▶ [Exercise requirements]:
Begin at the first line of the records below and, please, give each line again exactly until the line with "Å³ per atom" is included.

Collected data entries:

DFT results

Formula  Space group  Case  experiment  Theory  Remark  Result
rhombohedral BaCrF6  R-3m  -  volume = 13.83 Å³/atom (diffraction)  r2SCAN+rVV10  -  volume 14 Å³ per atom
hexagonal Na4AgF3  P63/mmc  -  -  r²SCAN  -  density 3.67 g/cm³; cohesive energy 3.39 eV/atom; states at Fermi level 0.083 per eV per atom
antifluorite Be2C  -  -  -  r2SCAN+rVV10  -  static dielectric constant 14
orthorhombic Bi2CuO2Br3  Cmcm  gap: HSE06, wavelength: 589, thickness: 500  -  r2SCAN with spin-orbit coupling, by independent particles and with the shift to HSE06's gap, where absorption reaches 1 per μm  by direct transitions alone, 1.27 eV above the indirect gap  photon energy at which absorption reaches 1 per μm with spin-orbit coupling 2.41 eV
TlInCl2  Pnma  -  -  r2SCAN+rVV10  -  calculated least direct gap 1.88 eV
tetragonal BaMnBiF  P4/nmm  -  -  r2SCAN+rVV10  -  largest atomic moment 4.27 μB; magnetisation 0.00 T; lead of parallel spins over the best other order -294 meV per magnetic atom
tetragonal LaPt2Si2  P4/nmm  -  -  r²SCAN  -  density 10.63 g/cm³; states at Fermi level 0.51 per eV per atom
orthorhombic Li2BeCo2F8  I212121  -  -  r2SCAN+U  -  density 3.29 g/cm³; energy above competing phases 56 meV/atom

▶ [Result]:
DFT results

Formula  Space group  Case  experiment  Theory  Remark  Result
rhombohedral BaCrF6  R-3m  -  volume = 13.83 Å³/atom (diffraction)  r2SCAN+rVV10  -  volume 14 Å³ per atom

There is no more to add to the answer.